PROMPT: Working from the records below, repeat exactly the lines starting at the line that contains "SnSc₆Si₂Te₃ [C2/m, monoclinic]" and ending at the line that contains "Within PET-OMAD-S (machine-learned", inclusive.

========

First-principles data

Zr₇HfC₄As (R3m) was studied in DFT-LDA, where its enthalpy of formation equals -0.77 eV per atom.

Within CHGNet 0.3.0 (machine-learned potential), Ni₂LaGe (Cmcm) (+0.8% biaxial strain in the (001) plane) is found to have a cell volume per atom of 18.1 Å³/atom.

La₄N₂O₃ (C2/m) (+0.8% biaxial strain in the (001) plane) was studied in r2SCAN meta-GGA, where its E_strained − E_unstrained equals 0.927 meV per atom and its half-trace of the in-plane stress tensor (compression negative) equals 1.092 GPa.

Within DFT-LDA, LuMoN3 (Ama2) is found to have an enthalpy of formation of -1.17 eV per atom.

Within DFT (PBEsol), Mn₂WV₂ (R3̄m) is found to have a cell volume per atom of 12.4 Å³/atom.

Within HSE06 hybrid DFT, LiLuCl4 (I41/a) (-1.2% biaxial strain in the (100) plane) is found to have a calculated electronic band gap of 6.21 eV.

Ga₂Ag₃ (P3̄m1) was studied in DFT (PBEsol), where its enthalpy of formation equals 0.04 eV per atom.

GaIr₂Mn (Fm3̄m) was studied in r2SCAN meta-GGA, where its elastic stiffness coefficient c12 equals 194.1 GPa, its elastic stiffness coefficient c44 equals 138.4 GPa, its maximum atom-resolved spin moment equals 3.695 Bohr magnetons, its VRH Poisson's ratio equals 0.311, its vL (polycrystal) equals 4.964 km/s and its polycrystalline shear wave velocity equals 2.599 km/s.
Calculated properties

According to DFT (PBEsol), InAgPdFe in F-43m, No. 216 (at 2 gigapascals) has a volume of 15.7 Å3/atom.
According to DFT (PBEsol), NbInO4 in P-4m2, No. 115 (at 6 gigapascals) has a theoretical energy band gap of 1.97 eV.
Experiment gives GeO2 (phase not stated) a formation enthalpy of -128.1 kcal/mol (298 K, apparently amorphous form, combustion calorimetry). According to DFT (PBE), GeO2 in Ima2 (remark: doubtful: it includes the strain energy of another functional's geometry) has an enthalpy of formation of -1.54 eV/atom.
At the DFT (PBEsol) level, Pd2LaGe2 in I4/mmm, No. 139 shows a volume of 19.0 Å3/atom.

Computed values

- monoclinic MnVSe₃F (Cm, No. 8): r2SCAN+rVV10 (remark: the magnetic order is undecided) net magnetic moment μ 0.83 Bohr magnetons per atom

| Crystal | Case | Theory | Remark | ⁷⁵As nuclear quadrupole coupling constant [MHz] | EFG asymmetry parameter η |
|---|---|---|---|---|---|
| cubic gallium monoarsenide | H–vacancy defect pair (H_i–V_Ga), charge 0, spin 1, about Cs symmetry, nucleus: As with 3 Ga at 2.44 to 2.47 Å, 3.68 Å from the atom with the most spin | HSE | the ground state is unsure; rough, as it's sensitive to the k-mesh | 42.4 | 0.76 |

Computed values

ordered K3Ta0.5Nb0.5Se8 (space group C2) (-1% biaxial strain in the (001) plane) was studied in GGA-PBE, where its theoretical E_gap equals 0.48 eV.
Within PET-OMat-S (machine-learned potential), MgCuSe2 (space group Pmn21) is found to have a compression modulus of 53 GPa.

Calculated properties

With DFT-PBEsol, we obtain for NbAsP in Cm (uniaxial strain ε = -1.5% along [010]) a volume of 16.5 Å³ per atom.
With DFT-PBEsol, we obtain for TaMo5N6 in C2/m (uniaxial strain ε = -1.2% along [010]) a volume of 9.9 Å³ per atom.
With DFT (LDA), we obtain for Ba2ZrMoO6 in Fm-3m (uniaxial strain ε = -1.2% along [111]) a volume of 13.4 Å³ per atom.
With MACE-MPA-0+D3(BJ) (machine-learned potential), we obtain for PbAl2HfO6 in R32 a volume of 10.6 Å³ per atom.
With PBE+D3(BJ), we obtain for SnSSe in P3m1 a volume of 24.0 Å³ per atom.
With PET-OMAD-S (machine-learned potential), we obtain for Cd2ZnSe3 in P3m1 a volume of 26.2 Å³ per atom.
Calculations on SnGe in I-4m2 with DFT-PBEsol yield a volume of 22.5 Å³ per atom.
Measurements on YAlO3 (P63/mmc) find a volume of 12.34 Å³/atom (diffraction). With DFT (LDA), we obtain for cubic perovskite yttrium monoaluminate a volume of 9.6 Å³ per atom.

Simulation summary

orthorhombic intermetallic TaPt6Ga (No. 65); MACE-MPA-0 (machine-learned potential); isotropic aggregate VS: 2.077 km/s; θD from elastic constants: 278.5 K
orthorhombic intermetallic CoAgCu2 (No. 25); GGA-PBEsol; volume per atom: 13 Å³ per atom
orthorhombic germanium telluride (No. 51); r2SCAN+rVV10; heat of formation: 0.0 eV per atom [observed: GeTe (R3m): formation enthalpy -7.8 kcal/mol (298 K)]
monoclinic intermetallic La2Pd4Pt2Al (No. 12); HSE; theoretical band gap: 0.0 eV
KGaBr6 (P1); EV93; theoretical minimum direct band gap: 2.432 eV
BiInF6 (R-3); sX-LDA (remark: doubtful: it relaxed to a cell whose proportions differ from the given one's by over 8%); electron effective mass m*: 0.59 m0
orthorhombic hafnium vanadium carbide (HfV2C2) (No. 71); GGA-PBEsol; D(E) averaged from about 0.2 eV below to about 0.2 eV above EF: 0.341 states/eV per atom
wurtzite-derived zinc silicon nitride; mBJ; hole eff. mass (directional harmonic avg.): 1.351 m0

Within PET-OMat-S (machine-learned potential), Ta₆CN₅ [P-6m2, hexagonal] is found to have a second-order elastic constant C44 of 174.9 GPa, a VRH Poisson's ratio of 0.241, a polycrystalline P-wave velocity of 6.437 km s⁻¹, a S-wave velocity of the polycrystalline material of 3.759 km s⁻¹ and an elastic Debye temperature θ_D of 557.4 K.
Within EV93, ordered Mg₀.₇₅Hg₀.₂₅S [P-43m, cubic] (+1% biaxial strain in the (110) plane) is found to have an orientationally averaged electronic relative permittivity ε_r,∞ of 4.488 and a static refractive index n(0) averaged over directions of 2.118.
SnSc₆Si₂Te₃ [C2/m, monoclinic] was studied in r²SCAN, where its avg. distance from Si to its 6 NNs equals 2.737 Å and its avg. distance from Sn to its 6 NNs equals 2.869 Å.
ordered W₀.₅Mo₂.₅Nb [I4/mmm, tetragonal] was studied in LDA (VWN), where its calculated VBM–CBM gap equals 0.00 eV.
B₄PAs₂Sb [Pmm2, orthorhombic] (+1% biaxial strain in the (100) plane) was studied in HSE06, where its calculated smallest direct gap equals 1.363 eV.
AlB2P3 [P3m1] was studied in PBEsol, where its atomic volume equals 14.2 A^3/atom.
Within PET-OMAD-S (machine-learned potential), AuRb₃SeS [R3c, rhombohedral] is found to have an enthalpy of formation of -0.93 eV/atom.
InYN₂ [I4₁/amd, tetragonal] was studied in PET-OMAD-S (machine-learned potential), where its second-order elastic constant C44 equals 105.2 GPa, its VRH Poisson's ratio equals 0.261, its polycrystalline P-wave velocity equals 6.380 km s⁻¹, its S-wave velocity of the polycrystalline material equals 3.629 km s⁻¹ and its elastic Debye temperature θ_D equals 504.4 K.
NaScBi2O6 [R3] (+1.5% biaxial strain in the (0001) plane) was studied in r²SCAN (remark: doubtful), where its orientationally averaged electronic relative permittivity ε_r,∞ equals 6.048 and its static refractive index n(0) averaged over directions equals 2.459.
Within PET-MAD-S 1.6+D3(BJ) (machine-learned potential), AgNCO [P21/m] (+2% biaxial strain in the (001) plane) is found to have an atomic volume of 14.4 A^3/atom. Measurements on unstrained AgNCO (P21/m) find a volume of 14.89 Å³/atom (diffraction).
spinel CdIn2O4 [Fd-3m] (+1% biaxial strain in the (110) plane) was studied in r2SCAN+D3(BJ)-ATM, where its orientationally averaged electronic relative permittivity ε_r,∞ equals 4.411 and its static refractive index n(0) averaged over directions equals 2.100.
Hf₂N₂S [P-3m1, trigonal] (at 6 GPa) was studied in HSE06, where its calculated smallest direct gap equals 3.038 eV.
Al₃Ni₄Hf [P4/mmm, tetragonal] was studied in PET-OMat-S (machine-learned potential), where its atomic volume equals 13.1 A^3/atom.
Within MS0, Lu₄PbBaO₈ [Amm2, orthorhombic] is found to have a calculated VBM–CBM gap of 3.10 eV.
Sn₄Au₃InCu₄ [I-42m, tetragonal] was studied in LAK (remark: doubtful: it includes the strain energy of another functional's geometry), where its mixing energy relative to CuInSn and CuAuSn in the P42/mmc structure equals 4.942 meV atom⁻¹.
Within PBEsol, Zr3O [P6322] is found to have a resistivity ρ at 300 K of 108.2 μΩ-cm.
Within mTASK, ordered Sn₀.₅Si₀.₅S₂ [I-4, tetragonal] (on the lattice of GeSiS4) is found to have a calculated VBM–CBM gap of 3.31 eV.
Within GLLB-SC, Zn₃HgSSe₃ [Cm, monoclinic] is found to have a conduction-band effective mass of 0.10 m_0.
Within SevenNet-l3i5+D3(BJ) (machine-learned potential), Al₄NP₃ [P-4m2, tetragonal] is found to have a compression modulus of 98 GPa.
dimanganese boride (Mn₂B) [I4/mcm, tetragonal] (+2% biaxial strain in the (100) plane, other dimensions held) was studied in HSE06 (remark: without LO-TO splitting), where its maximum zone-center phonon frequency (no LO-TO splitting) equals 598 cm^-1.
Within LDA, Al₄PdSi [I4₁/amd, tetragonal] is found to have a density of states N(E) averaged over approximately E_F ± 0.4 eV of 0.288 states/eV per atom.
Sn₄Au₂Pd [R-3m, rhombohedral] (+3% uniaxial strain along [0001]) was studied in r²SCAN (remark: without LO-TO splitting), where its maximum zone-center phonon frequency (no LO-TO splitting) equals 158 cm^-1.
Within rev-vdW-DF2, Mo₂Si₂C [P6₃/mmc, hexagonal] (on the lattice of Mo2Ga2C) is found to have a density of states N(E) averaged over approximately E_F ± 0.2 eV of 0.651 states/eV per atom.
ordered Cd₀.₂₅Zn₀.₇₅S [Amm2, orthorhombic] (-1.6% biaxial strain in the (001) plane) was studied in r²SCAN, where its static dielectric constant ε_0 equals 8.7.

========

OUTPUT OF THE EXERCISE:
SnSc₆Si₂Te₃ [C2/m, monoclinic] was studied in r²SCAN, where its avg. distance from Si to its 6 NNs equals 2.737 Å and its avg. distance from Sn to its 6 NNs equals 2.869 Å.
ordered W₀.₅Mo₂.₅Nb [I4/mmm, tetragonal] was studied in LDA (VWN), where its calculated VBM–CBM gap equals 0.00 eV.
B₄PAs₂Sb [Pmm2, orthorhombic] (+1% biaxial strain in the (100) plane) was studied in HSE06, where its calculated smallest direct gap equals 1.363 eV.
AlB2P3 [P3m1] was studied in PBEsol, where its atomic volume equals 14.2 A^3/atom.
Within PET-OMAD-S (machine-learned potential), AuRb₃SeS [R3c, rhombohedral] is found to have an enthalpy of formation of -0.93 eV/atom.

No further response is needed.